The president also virtually declared the envoy, Kim Darroch, persona non-grata saying his administration will have nothing to do with him any more. The ambassador was subsequently disinvited from a White House dinner for the visiting Emir of Qatar scheduled for Monday, according to some reports.
Darroch had called Trump “inept” and “insecure” and had described the Trump White House as “uniquely dysfunctional” in confidential cables reported by Daily Mail Saturday.
While the British scrambled to deal with the fallout, they also defended Darroch, a seasoned and highly respectable and liked diplomat, saying he was only doing his job by relaying to his government his frank and honest assessment, which all ambassadors do, as also perhaps the US ambassador in London.

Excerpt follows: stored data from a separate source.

{"compound": "Cs2Li2Cd2Se3S", "space_group": "C2", "method": "r2SCAN+D3(BJ)", "volume [Å^3/atom]": 27}
{"compound": "GaBiSe2", "space_group": "C2/m", "method": "DFT-r2SCAN", "lattice parameter a [angstrom]": 7.289, "cell parameter along the b axis [angstrom]": 4.209, "unit cell dimension c [angstrom]": 7.255, "calculated density [g/cc]": 6.916, "⟨dNN⟩ [angstrom]": 2.967, "avg. distance from Se to its 6 NNs [angstrom]": 2.970}
{"compound": "HfNb2Ru3N6", "space_group": "P312", "method": "DFT-PBEsol", "C33 [GPa]": 673.1, "C44 [GPa]": 164.3, "Voigt-Reuss-Hill Poisson ratio ν_VRH": 0.295, "polycrystalline P-wave velocity [km s⁻¹]": 7.179, "S-wave velocity of the polycrystalline material [km s⁻¹]": 3.872, "Debye temperature from elastic constants [K]": 593.3}
{"compound": "Ni3Sb", "space_group": "P63/mmc", "method": "RPA@r2SCAN", "formation energy per atom [eV atom⁻¹]": -0.1, "observed": "Ni3Sb (δ, Pmmn): formation enthalpy -75.3 kJ/mol"}
{"compound": "AlB3P4", "space_group": "Cm", "system": "+1.6% biaxial (010) strain at constant perpendicular cell length", "method": "DFT-r2SCAN", "calculated band gap [eV]": 0.7}
{"compound": "ferroelectric lithium niobate", "space_group": "R3c", "system": "+1% biaxial (11-20) strain at constant perpendicular cell length", "method": "DFT-HSE06", "remark": "without LO-TO splitting", "top zone-centre optical mode [cm^-1]": 908, "observed": "unstrained LiNbO3 (R-3): highest zone-centre phonon 738 cm⁻¹ (powder, Raman scattering)"}
{"compound": "double perovskite Ba2ScNbO6", "method": "DFT-HSE06", "calculated Eg^dir [eV]": 4.282}
{"compound": "cadmium hafnate", "space_group": "R-3", "system": "under biaxial strain of +1.6% in the (10-10) plane", "method": "DFT-HSE06", "unit cell dimension c [angstrom]": 15.23, "calculated density [g/cc]": 8.387, "⟨dNN⟩ [angstrom]": 2.087, "smallest first-neighbour distance of hafnium [angstrom]": 2.041, "maximum distance from Hf to its first-shell neighbors [angstrom]": 2.159, "ε⊥ (normal to the (10-10) plane) [%]": -1.398}
{"compound": "TiMoSi2", "space_group": "Immm", "method": "AM05", "D(E) averaged from about 0.2 eV below to about 0.2 eV above EF [states/eV per atom]": 0.586, "average electron speed at the Fermi level [10⁵ m/s]": 5.022}
{"compound": "RhNiAl2", "space_group": "P4/mmm", "method": "DFT-PBEsol", "volume [Å^3/atom]": 12}
{"compound": "Ru2PtAl3", "space_group": "P4/mmm", "method": "rSCAN", "remark": "doubtful: it includes the strain energy of another functional's geometry", "formation energy per atom [eV atom⁻¹]": -0.9}
{"compound": "Tl2Ga2AlN5", "space_group": "R3m", "method": "HSEsol", "electron band mass [m_e]": 0.08}
{"compound": "PbSbO2F", "space_group": "P21/m", "method": "rVV10", "formation energy per atom [eV atom⁻¹]": -1.7}
{"compound": "Hf2Ti2CN", "space_group": "Cmmm", "method": "DFT-PBEsol", "D(E) averaged from about 0.2 eV below to about 0.2 eV above EF [states/eV per atom]": 0.537, "arithmetic mean of the Voigt and Reuss shear moduli [GPa]": 118.9, "Young's modulus E in the Hill approximation [GPa]": 297.7, "free-carrier plasma energy averaged over all directions [eV]": 3.702, "ρ × λ (directional average) [10⁻¹⁶ Ω m²]": 14.13, "Voigt-Reuss-Hill Poisson ratio ν_VRH": 0.252}
{"compound": "Al2S2Se", "space_group": "I41md", "method": "DFT-r2SCAN", "calculated density [g/cc]": 2.664, "⟨dNN⟩ [angstrom]": 2.287, "lattice parameter a [angstrom]": 6.864, "unit cell dimension c [angstrom]": 10.43, "avg. NN distance at the Al site (4 neighbors) [angstrom]": 2.307}
{"compound": "Ti2VSi3", "space_group": "Amm2", "system": "under biaxial strain of +0.8% in the (100) plane", "method": "WC", "D(E) averaged from about 0.2 eV below to about 0.2 eV above EF [states/eV per atom]": 0.679}
{"compound": "orthorhombic BaSi2", "space_group": "Pnma", "system": "+1% uniaxial strain along [001]", "method": "DD-r2SCANH", "calculated band gap [eV]": 1.4, "observed": "unstrained BaSi2 (orthorhombic, BaSi2 type, Pnma): band gap 1.3 eV (300 K, indirect; one of two listed values)"}
{"compound": "TaCuRhZn", "space_group": "I-4m2", "method": "SevenNet-l3i5 (machine-learned potential)", "lowest optical-branch frequency at the BZ center (negative for an imaginary mode) [cm^-1]": 92.30}
{"compound": "Ta3Co4Rh", "space_group": "Cmmm", "method": "DFT-PBEsol", "S-wave velocity of the polycrystalline material [km s⁻¹]": 2.087, "Debye temperature from elastic constants [K]": 297.3}
{"compound": "BeZn3Te4", "space_group": "P-43m", "system": "under biaxial strain of -0.75% in the (111) plane", "method": "DFT-PBEsol", "ε(0)": 11}
{"compound": "SrMg2Sn2", "space_group": "I4/mmm", "method": "DFT-HSE06", "formation energy per atom [eV atom⁻¹]": -0.5}
{"compound": "Ag3WO3F3", "space_group": "R3", "method": "PET-OMat-S+D3(BJ) (machine-learned potential)", "lowest optical-branch frequency at the BZ center (negative for an imaginary mode) [cm^-1]": 38.36}
{"compound": "TaPt4", "space_group": "I4/m", "method": "MS0", "D(E) averaged from about 0.4 eV below to about 0.4 eV above EF [states/eV per atom]": 0.972}
{"compound": "AlGa3Se4F4", "space_group": "P3m1", "method": "vdW-DF3-opt2", "hole effective mass mh* harmonically averaged over directions [m_e]": 0.472}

Trump did not think so. After an uncharacteristically understated first response to the remarks — “we are not big fans of the man”, Trump said of Darroch on Sunday— the president gave vent to his anger in a tweet Tuesday, carrying forward and intensifying a feud with one of the closest allies of the United States.
“I have been very critical about the way the UK and Prime Minister Theresa May handled Brexit,” Trump wrote in a tweet.
“What a mess she and her representatives have created. I told her how it should be done, but she decided to go another way.” Why would she have listened to his unsolicited advice?
He carried on, however. “I do not know the Ambassador, but he is not liked or well thought of within the US. We will no longer deal with him.”
It was not clear if that meant Darroch was being expelled or withdrawn by the British government at US urging. There was no word yet from the state department, which will be the one to deliver the bad news to Darroch and London if it came to it.
But the president seemed angrier about the May government’s defense of the ambassador than the latter’s remarks. After attacking May on Brexit, he sought to humiliate her further, writing, “The good news for the wonderful United Kingdom is that they will soon have a new Prime Minister.”
And, he was not not done yet, “While I thoroughly enjoyed the magnificent State Visit last month, it was the Queen who I was most impressed with!”